Re: Faceting on text fields

2009-06-09 Thread Otis Gospodnetic

Yao,

Solr can already cluster top N hits using Carrot2:
http://wiki.apache.org/solr/ClusteringComponent

I've also done ugly "manual counting" of terms in top N hits.  For example, 
look at the right side of this:
http://www.simpy.com/user/otis/tag/%22machine+learning%22

Something like http://www.sematext.com/product-key-phrase-extractor.html could 
also be used.

 Otis
--
Sematext -- http://sematext.com/ -- Lucene - Solr - Nutch



- Original Message 
> From: Yao Ge 
> To: solr-user@lucene.apache.org
> Sent: Tuesday, June 9, 2009 3:46:13 PM
> Subject: Re: Faceting on text fields
> 
> 
> Michael,
> 
> Thanks for the update! I definitely need to get a 1.4 build see if it makes
> a difference.
> 
> BTW, maybe instead of using faceting for text
> mining/clustering/visualization purpose, we can build a separate feature in
> SOLR for this. Many of commercial search engines I have experiences with
> (Google Search Appliance, Vivisimo etc) provide dynamic term clustering
> based on top N ranked documents (N is a parameter can be configured). When
> facet field is highly fragmented (say a text field), the existing set
> intersection based approach might no longer be optimum. Aggregating term
> vectors over top N docs might be more attractive. Another features I can
> really appreciate is to provide search time n-gram term clustering. Maybe
> this might be better suited for "spell checker" as it just a different way
> to display the alternative search terms.
> 
> -Yao
> 
> 
> Michael Ludwig-4 wrote:
> > 
> > Yao Ge schrieb:
> > 
> >> The facet query is considerably slower comparing to other facets from
> >> structured database fields (with highly repeated values).
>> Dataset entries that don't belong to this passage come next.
Computed values

LDA gives a freestanding sheet of O3-cobalt dioxide (2-layer) a total magnetic moment per atom of 0.28 μB/atom.
rVV10 gives the point defect Sb(Se) (site 8 of 9) in Nb4MoSSe9 (R3m) (x_Sb = 11.1%) a unit-cell parameter a of 3.435 angstrom, a c-axis lattice parameter of 98.89 angstrom, an average of the 3 shortest interatomic distances from the doping site of 3.043 angstrom and a per-atom volume change ΔV/V_0 of 1.241 %.
HSE06 gives S substituting for O (2-fold site) in CaGa2As2O7 (R32) (14.3% S) a unit-cell parameter a of 5.203 angstrom, a c-axis lattice parameter of 25.98 angstrom, an average of the 2 shortest interatomic distances from the doping site of 2.227 angstrom and a per-atom volume change ΔV/V_0 of 10.07 %.
mBEEF gives the point defect Te(Se) (3-fold site) in a sheet of SbSe2 (1 out of 48) a valence band maximum below the vacuum level of 5.43 eV.
r2SCAN gives Fe3RhPd2(100) surface (Cmmm) (t_film = 5.7 Å) (remark: doubtful: it includes the strain energy of another functional's geometry) an E_surf of 2.02 J m-2.
Experiment gives AlP (cubic, F-43m) a formation enthalpy of -164.4 kJ/mol (298 K). r²SCAN-L predicts that NiAs-type AlP (P63/mmc) has a heat of formation of -0.42 eV atom⁻¹.
r²SCAN+D3(BJ) gives Ga substituting for Si in Ge3SiC4 (Pm) (1 in 4) an electronic density of states near the Fermi level (within about 0.4 eV) of 0.227 states/eV per atom.
optB88-vdW gives the neutral point defect In(W) in WInO4 (Cmmm) (24-atom cell, chemical potentials of the pure elements) (remark: doubtful: it includes the strain energy of another functional's geometry) a defect formation energy of 1.59 eV.
OFR2 predicts that SrMgPt2Si2 (P-3m1) has an electronic density of states near the Fermi level (within about 0.4 eV) of 0.382 states/eV per atom.
PBEsol predicts that the point defect P(N) in Ti3AuN (Cmcm) (1 out of 6) has an electronic density of states near the Fermi level (within about 0.4 eV) of 0.769 states/eV per atom.
WC gives CaInAs(100) surface (P4/nmm) (t_film = 12.5 Å) (remark: doubtful) a work function φ of 3.74 eV.
DD-r²SCANH predicts that GeSi11 (Fmm2) has a calculated largest E_g near the Fermi energy of 0.766 eV and a calculated occupied-unoccupied gap of 0.766 eV.
HSE06 predicts that W2TiSi2C5 (R3m) has an electronic density of states near the Fermi level (within about 0.4 eV) of 0.280 states/eV per atom.
MACE-MPA-0+D3(BJ) (machine-learned potential) predicts that the point defect Sb(P) (next to 4 In) in InGaPAs (P-4m2) (1 out of 8) has a substitution energy of 0.61 eV.
PBEsol gives the point defect Ca(Sr) (site 2 of 2) in BaSr2Cu (R3m) (1 out of 14) a substitution energy of 0.02 eV.
r2SCAN predicts that the point defect Ge(P) (site 1 of 2) in B7P2As3Sb2 (R3m) (1 out of 6) has a unit-cell parameter a of 3.441 angstrom, a c-axis lattice parameter of 59.03 angstrom, an average of the 4 shortest interatomic distances from the doping site of 2.131 angstrom and a per-atom volume change ΔV/V_0 of 0.534 %.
Simulation summary

Crystal & Space group & System & Method & Remark & Result \\
\hline
tetragonal strontium aluminum niobate (Sr$_{2}$AlNbO$_{6}$) & #123 & - & SevenNet-l3i5+D3(BJ) (machine-learned potential) & - & incompressibility 168 GPa \\
AuCu3-type YSn3 & Pm-3m & - & DFT (LDA) & - & electronic density of states near the Fermi level (within about 0.2 eV) 0.555 states/eV per atom; mean magnitude of the group velocity on the Fermi surface 7.334 10⁵ m/s \\
monoclinic Ta$_{3}$VN$_{5}$ & #8 & - & PBEsol+DMFT & - & highest long-lived on-site d-electron moment in the paramagnetic (PM) phase 0.666 Bohr magnetons; largest instantaneous d-electron local moment 1.803 Bohr magnetons; QP mass enhancement 1.664 \\
TiTaNbCo & F-43m & - & MACE-MPA-0 (machine-learned potential) & without LO-TO splitting & highest-frequency Γ mode without LO–TO splitting 203 1/cm \\
orthorhombic FeCoPtNi & #47 & +1.5% [010] uniaxial strain & DFT-PBEsol & - & lattice constant a 3.560 Å; b 3.662 Å; c-axis lattice parameter 3.668 Å; calculated density 12.80 g/cm3; mean nearest-neighbour distance 2.554 Å; shortest Fe nearest-neighbour distance 2.554 Å \\
Ba4SiF4 & C2/m & - & PET-MAD-S 1.6 (machine-learned potential) & - & Hill shear modulus 9.02 GPa; Young's modulus (Voigt–Reuss–Hill average) 24.67 GPa; VRH Poisson's ratio 0.368; longitudinal sound velocity v$_{l}$ (polycrystalline) 3.241 km s⁻¹; S-wave velocity of the polycrystalline material 1.483 km s⁻¹; Debye temperature from elastic constants 161.2 K \\
orthorhombic FeRh$_{6}$Pd & #25 & - & MACE-MPA-0 (machine-learned potential) & not the ground state & volume 14 A^3/atom \\
rhombohedral Co$_{3}$CuAl$_{3}$ & #160 & uniaxial [0001] strain of +3%, laterally clamped & DFT-r2SCAN & - & net magnetization 0.7 Bohr magnetons per atom \\
monoclinic Al$_{5}$PAs$_{3}$Sb & #5 & C2 site ordering, fraction of unlike pairs = 50% & MACE-MPA-0 (machine-learned potential) & - & longitudinal sound velocity v$_{l}$ (polycrystalline) 5.862 km s⁻¹; S-wave velocity of the polycrystalline material 3.096 km s⁻¹; Debye temperature from elastic constants 358.1 K \\
monoclinic RbNaZnTe$_{2}$ & #15 & - & DFT-HSE06 & - & calculated density 3.955 g/cm3; mean nearest-neighbour distance 2.954 Å; lattice constant a 9.454 Å; b 12.70 Å; c-axis lattice parameter 7.373 Å; angle between the a and c axes of the conventional cell 125.5 deg \\
trigonal HfV$_{3}$Mg$_{2}$C$_{2}$ & #156 & at the lattice parameters of HfV$_{3}$Pb$_{2}$C$_{2}$ & DFT-r2SCAN & - & electronic density of states near the Fermi level (within about 0.2 eV) 0.601 states/eV per atom \\
monoclinic HfTaTeSSe$_{2}$ & #6 & under biaxial strain of +1.2% in the (001) plane & rVV10 & - & electronic density of states near the Fermi level (within about 0.4 eV) 0.495 states/eV per atom; elastic strain energy 2.931 meV/atom; average of the two in-plane principal stresses (tension taken as positive) 1.509 GPa \\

What I found
> >> interesting is that even after I constrained search results to just a
> >> few hunderd hits using other facets, these text facets are still very
> >> slow.
> >>
> >> I understand that text fields are not good candidate for faceting as
> >> it can contain very large number of unique values. However why it is
> >> still slow after my matching documents is reduced to hundreds? Is it
> >> because the whole filter is cached (regardless the matching docs) and
> >> I don't have enough filter cache size to fit the whole list?
> > 
> > Very interesting questions! I think an answer would both require and
> > further an understanding of how filters work, which might even lead to
> > a more general guideline on when and how to use filters and facets.
> > 
> > Even though faceting appears to have changed in 1.4 vs 1.3, it would
> > still be interesting to understand the 1.3 side of things.
> > 
> >> Lastly, what I really want to is to give user a chance to visualize
> >> and filter on top relevant words in the free-text fields. Are there
> >> alternative to facet field approach? term vectors? I can do client
> >> side process based on top N (say 100) hits for this but it is my last
> >> option.
> > 
> > Also a very interesting data mining question! I'm sorry I don't have any
> > answers for you. Maybe someone else does.
> > 
> > Best,
> > 
> > Michael Ludwig
> > 
> > 
> 
> -- 
> View this message in context: 
> http://www.nabble.com/Faceting-on-text-fields-tp23872891p23950084.html
> Sent from the Solr - User mailing list archive at Nabble.com.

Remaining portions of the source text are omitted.